ACTIVITY: Print, in exact form, the lines below from the one containing "PET-MAD-S 1.6+D3(BJ) (machine-learned" through the one containing "Task: estimate the DFT-r2SCAN result for Ti6NiP2", and omit all others.
Start of DATA RECORDS
DFT results

r²SCAN run on tetragonal AgCuPS4 (space group I-4), -1.5% biaxial strain in the (001) plane finished: volume = 21.4 Å³ per atom
HSE06 run on tetragonal Ta4Pt5Pd (space group P4/mmm) finished: volume = 15.9 Å³ per atom
PBEsol run on rhombohedral YPd4Cu2Si (space group R-3m) finished: volume = 14.9 Å³ per atom
PET-OMat-S (machine-learned potential) run on LaY2ScP4 (space group Imma), Imma order with 46% unlike pairs finished: volume = 23.1 Å³ per atom
r²SCAN run on tetragonal Ni2FeCo (space group I-4m2) finished: volume = 10.9 Å³ per atom
r2SCAN+rVV10 run on orthorhombic AgNCO (space group Cmcm) finished: volume = 14.3 Å³ per atom
PET-MAD-S 1.6+D3(BJ) (machine-learned potential) run on GaSCl (space group P3m1) finished: volume = 23.4 Å³ per atom
PET-OMAD-S (machine-learned potential) run on orthorhombic Ti5In3 (space group Cmmm) finished: volume = 18.0 Å³ per atom
r²SCAN run on MgAg2TeSe4 (space group Imma), +0.5% biaxial strain in the (010) plane finished: volume = 22.5 Å³ per atom
rev-vdW-DF2 run on rhombohedral Ag2TeCl6 (space group R-3), R3 order with 67% unlike pairs finished: volume = 25.4 Å³ per atom
PBEsol run on orthorhombic W4VB6 (space group Cmmm) finished: volume = 9.6 Å³ per atom
BEEF-vdW run on orthorhombic In5AlN3Sb3 (space group Amm2) finished: volume = 22.1 Å³ per atom
PBEsol run on Pt3HgIn2 (space group P4/mmm) finished: volume = 17.4 Å³ per atom
PBEsol run on tetragonal Na2HgGeS4 (space group I-42m) finished: volume = 25.0 Å³ per atom
r²SCAN run on monoclinic K4In4Po3Te (space group Cm) finished: volume = 38.8 Å³ per atom
OFR2 run on tetragonal AgZnSbO4 (space group I-4) finished: volume = 15.8 Å³ per atom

Task: estimate the DFT-r2SCAN result for Ti6NiP2 (space group P-62m).
Answer: Vzz(Ni) 7.56 ×10²¹ V/m², Ni quadrupolar asymmetry parameter ηQ 0.00, modulus of the nickel nuclear quadrupole coupling e²Qq/h 29.6 MHz, frequency of the uppermost Ni NQR line 14.8 MHz, Vzz(P) 0.74 ×10²¹ V/m² and P quadrupolar asymmetry parameter ηQ 0.00

Task: estimate the r2SCAN+rVV10 result for Cs2Na2NpS4 (space group C2/m).
Answer: effective electron mass in the b direction 3.2 m₀ and me* (19° from c*) 32 m₀

Q: What does r2SCAN shifted to the HSE06 gap+SOC give for PbUO4 (space group Pbcm)?
A: The na(589 nm) is 2.37, the refractive index for 589 nm light polarised parallel to the b-axis is 2.33 and the c-axis refractive index at 589 nm is 2.27.

Task: estimate the DFT-r2SCAN result for MgVIr2 (space group P4/mmm).
Answer: heat of formation -0.54 eV atom⁻¹

Task: estimate the DFT-r2SCAN result for HfGa (space group Cmcm).
Answer: theoretical band gap in the presence of spin-orbit coupling 0.00 eV

Task: estimate the DFT-r2SCAN result for NaCo5S8 (space group C2/m).
Answer: hole effective mass at 13° from [10−1] 0.54 m₀, effective hole mass parallel to b 2.2 m₀ and hole effective mass at 29° from [101] 5.9 m₀

Task: estimate the r2SCAN shifted to the HSE06 gap result for Eu(OH)F (space group C2/m).
Answer: principal refractive index at 589 nm (33° from a) 2.01, refractive index n for 589 nm light polarised at 48° to the c axis 2.21 and refractive index for 589 nm light polarised parallel to the b-axis 2.21

Task: estimate the DFT-r2SCAN result for Ti6NbZn (space group P4/mmm).
Answer: modulus of the zinc nuclear quadrupole coupling e²Qq/h 5.17 MHz and frequency of the uppermost Zn NQR line 1.55 MHz

Task: estimate the r2SCAN+rVV10 shifted to the HSE06 gap result for C18H17FO4 (space group P-1).
Answer: refractive index at 589 nm for light polarized at 48° to b 1.58, principal refractive index at 589 nm (30° from a) 1.96 and refractive index n for 589 nm light polarised at 42° to the c axis 2.78

Q: What does r2SCAN+rVV10 give for Hg2CdBr6 (space group C2/m)?
A: The heat of formation is -0.68 eV atom⁻¹.

Task: estimate the DFT-r2SCAN result for Ti2Pd9Ge (space group P4/mmm).
Answer: avg. Bader vol. (Ti) 9.5 Å^3, avg. Bader vol. (Pd) 16.0 Å^3 and avg. Bader vol. (Ge) 13.9 Å^3

Task: estimate the DFT-r2SCAN result for SrAu2S4 (space group I41/a).
Answer: theoretical smallest direct band-gap energy Eg,dir 1.04 eV and theoretical band gap in the presence of spin-orbit coupling 0.96 eV

Q: What does DFT-r2SCAN give for RbGd(SeO4)2 (space group C2/m)?
A: The magnetization M is 0.58 μB per atom.

Task: estimate the r2SCAN+SOC result for La4AsP2N (space group Cmcm).
Answer: valence-band spin splitting 0.00 meV, valence-band spin-splitting constant 0.00 eV Å, spin splitting of the conduction band 0.00 meV and spin-splitting parameter α of the conduction band 0.00 eV Å

Q: What does DFT-r2SCAN give for MgAg5Al2 (space group I4/mmm)?
A: The mean atoms-in-molecules (AIM) charge on Mg is 1.59 e, the mean atoms-in-molecules (AIM) charge on Ag is -0.70 e and the mean atoms-in-molecules (AIM) charge on Al is 0.97 e.

Task: estimate the DFT-r2SCAN result for Pd5Au2Ga (space group I4/mmm).
Answer: magnetization M 0.05 μB per atom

Computed values

[an independent-particle absorption spectrum (r²SCAN, shifted to HSE06's gap)] ordered Mg0.2Zn0.8Te (P3m1), gap: HSE06, wavelength: 589, thickness: 500: calculated optical absorption edge minus bandgap = 0.11 eV, index of refraction n for 589 nm light = 2.89, optical anisotropy Δn (589 nm) = 0.026
[isotropic Eliashberg theory in r²SCAN] Y4ThN5 (I4/m): isotropic Eliashberg Tc (r2SCAN) = 0.0 K
[r2SCAN meta-GGA] AlNb2 (P4_2/mnm): 300 K resistivity of 8-nm-wide square nanowires from r2SCAN, corrected for spin-orbit interaction where applicable = 143.1 μΩ·cm, electron transport relaxation time τtr at 300 K (Drude model, r2SCAN, incl. any SOC correction) = 8.1 fs, phonon-limited resistivity at 77 K from the Ziman formula (r2SCAN, including any spin-orbit correction) = 16.96 μΩ·cm, plasma frequency ωp (r²SCAN, with any spin-orbit correction) = 2.22 eV, phonon-limited (1/ρ)(dρ/dT) at T = 300 K = 0.369 % per K, maximum-to-minimum directional resistivity ratio from r2SCAN with any spin-orbit coupling correction = 1.05
[r²SCAN+rVV10] Bi2Pb2Hg (I4/mmm): formation energy from the elements = 0.1 eV atom⁻¹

First-principles data

We ran HISS on interstitial O in amorphous InGaZnO4 (at a site where it rests at charge 0 as a peroxide ion, with O bonded to In at 2.15 Å, Ga at 2.20 Å, In at 2.30 Å, and O bonded to Ga at 1.95 Å, Zn at 2.13 Å) (remark: a learned potential made the glass; not checked against measurements, and a related check on crystals missed; a single hole may be bound too weakly; one site in one model; includes a lasting rearrangement of the glass) and found that its effective U parameter (correlation energy) is -2.04 eV.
Calculated properties

| crystal | space group | theory | remark | double-layer capacitance (RPBE) [μF/cm²] | E_pzc from RPBE [V] |
|---|---|---|---|---|---|
| BiIn2Te3 | No. 71 | RPBE | on (001) | 16.1 | -0.52 |
| DyPd7Au4 | P-1 | RPBE | on (001) | 13.8 | 0.18 |
| Fe5Co3 | Im-3m | RPBE | on (110) | 23.1 | -0.18 |
| B6Ga3Ni20 | No. 225 | RPBE | on (111) | 16.7 | -0.01 |
| hexagonal Sb2Te | No. 164 | RPBE | on (0001) | 10.8 | -0.59 |
| B3Pd16 | No. 15 | RPBE | on (310) | 17.0 | -0.06 |
| Bi3Te4 | No. 166 | RPBE | on (0001) | 13.9 | -0.53 |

## Sr8Mn7TaSe8O48 [#5]
r2SCAN+U results
remark: the magnetic order is undecided
maximum local magnetic moment: 3.30 Bohr magnetons
net magnetization: 0.05 T
E(lowest non-FM order) − E(FM): -1 meV per magnetic atom

## GdY17Ga6O36 [P1]
DFT (r2SCAN) results
remark: the magnetic order is undecided
maximum local magnetic moment: 6.83 Bohr magnetons
net magnetization: 0.10 T
E(lowest non-FM order) − E(FM): 0.0 meV per magnetic atom

## Ba2VF6 [#14]
r2SCAN+U results
remark: the magnetic order is undecided
maximum local magnetic moment: 2.22 Bohr magnetons
net magnetization: 0.23 T
E(lowest non-FM order) − E(FM): 0.0 meV per magnetic atom

## NiIrP6 [#12]
DFT (r2SCAN) results
maximum local magnetic moment: 0.15 Bohr magnetons
net magnetization: 0.03 T
absolute value of the spin polarization at EF: 17 %

## FeMo(BO3)2 [#148]
r2SCAN+U results
maximum local magnetic moment: 4.05 Bohr magnetons
net magnetization: 0.24 T
E(lowest non-FM order) − E(FM): -100 meV per magnetic atom

## NaMoO3 [#221]
r2SCAN+rVV10 results
remark: the magnetic order is undecided
maximum local magnetic moment: 0.09 Bohr magnetons
net magnetization: 0.03 T
absolute value of the spin polarization at EF: 4 %
E(lowest non-FM order) − E(FM): 1 meV per magnetic atom

## TiPd2CuIn2 [#164]
hybrid DFT (HSE06) results
maximum local magnetic moment: 0.92 Bohr magnetons
net magnetization: 0.00 T
E(lowest non-FM order) − E(FM): -33 meV per magnetic atom

## CoNiB2 [#38]
DFT (r2SCAN) results
maximum local magnetic moment: 0.67 Bohr magnetons
net magnetization: 0.00 T
absolute value of the spin polarization at EF: 0.00 %
E(lowest non-FM order) − E(FM): -24 meV per magnetic atom

## Mg7Hg8TcSe8S8 [#160]
r2SCAN+rVV10 results
maximum local magnetic moment: 3.29 Bohr magnetons
net magnetization: 0.00 T
E(lowest non-FM order) − E(FM): -10 meV per magnetic atom

## ThZr4Ti2TcSe16 [C2/m]
r2SCAN+rVV10 results
remark: the magnetic order is undecided
maximum local magnetic moment: 2.10 Bohr magnetons
net magnetization: 0.06 T
E(lowest non-FM order) − E(FM): -7 meV per magnetic atom

## UB2 [#191]
DFT (r2SCAN) results
remark: the magnetic order is undecided
maximum local magnetic moment: 1.02 Bohr magnetons
net magnetization: 0.42 T
absolute value of the spin polarization at EF: 20 %
E(lowest non-FM order) − E(FM): 2 meV per magnetic atom

## Sr16PaRuTa6O24N8 [P1]
DFT (r2SCAN) results
remark: the magnetic order is undecided
maximum local magnetic moment: 1.42 Bohr magnetons
net magnetization: 0.00 T
E(lowest non-FM order) − E(FM): -1 meV per magnetic atom

## Gd15MoO24 [#148]
hybrid DFT (HSE06) results
maximum local magnetic moment: 6.87 Bohr magnetons
net magnetization: 0.00 T
E(lowest non-FM order) − E(FM): -5 meV per magnetic atom

## Ca7Mn8BTe8O48 [P1]
r2SCAN+U results
remark: the magnetic order is undecided
maximum local magnetic moment: 3.29 Bohr magnetons
net magnetization: 0.01 T
E(lowest non-FM order) − E(FM): -1 meV per magnetic atom

## Ti5NbC4 [#12]
DFT (r2SCAN) results
remark: the magnetic order is undecided
maximum local magnetic moment: 0.09 Bohr magnetons
net magnetization: 0.06 T
absolute value of the spin polarization at EF: 23 %
E(lowest non-FM order) − E(FM): 1 meV per magnetic atom

## CaCr2O4 [#62]
r2SCAN+U results
maximum local magnetic moment: 2.42 Bohr magnetons
net magnetization: 0.00 T
E(lowest non-FM order) − E(FM): -13 meV per magnetic atom
experiment: ordered moment = 2.88 μB (for Cr, 1.5 K, neutron powder diffraction)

LDA gives Ru6Ge2Si (space group P-6) (+0.5% biaxial strain in the (0001) plane) a mean atomic volume of 14 Å³/atom. PBEsol gives δ-PbCsI3 a mean atomic volume of 44 Å³/atom. Measurements on it find a volume of 47.46 Å³/atom (295 K, diffraction). LDA predicts that GeSSe (space group P3m1) has a mean atomic volume of 20 Å³/atom. PBEsol gives MgKP (space group P4/nmm) (-1.5% biaxial strain in the (110) plane) a mean atomic volume of 24 Å³/atom.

MACE-MPA-0+D3(BJ) (machine-learned potential) gives cristobalite-like BPO$_{4}$ (+2% biaxial strain parallel to (100)) a mean atomic volume of 11.0 Å³ per atom. As measured, unstrained BPO4 (I-4) has a volume of 10.38 Å³/atom (diffraction).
End of DATA RECORDS
EXERCISE OUTPUT:
PET-MAD-S 1.6+D3(BJ) (machine-learned potential) run on GaSCl (space group P3m1) finished: volume = 23.4 Å³ per atom
PET-OMAD-S (machine-learned potential) run on orthorhombic Ti5In3 (space group Cmmm) finished: volume = 18.0 Å³ per atom
r²SCAN run on MgAg2TeSe4 (space group Imma), +0.5% biaxial strain in the (010) plane finished: volume = 22.5 Å³ per atom
rev-vdW-DF2 run on rhombohedral Ag2TeCl6 (space group R-3), R3 order with 67% unlike pairs finished: volume = 25.4 Å³ per atom
PBEsol run on orthorhombic W4VB6 (space group Cmmm) finished: volume = 9.6 Å³ per atom
BEEF-vdW run on orthorhombic In5AlN3Sb3 (space group Amm2) finished: volume = 22.1 Å³ per atom
PBEsol run on Pt3HgIn2 (space group P4/mmm) finished: volume = 17.4 Å³ per atom
PBEsol run on tetragonal Na2HgGeS4 (space group I-42m) finished: volume = 25.0 Å³ per atom
r²SCAN run on monoclinic K4In4Po3Te (space group Cm) finished: volume = 38.8 Å³ per atom
OFR2 run on tetragonal AgZnSbO4 (space group I-4) finished: volume = 15.8 Å³ per atom

Task: estimate the DFT-r2SCAN result for Ti6NiP2 (space group P-62m).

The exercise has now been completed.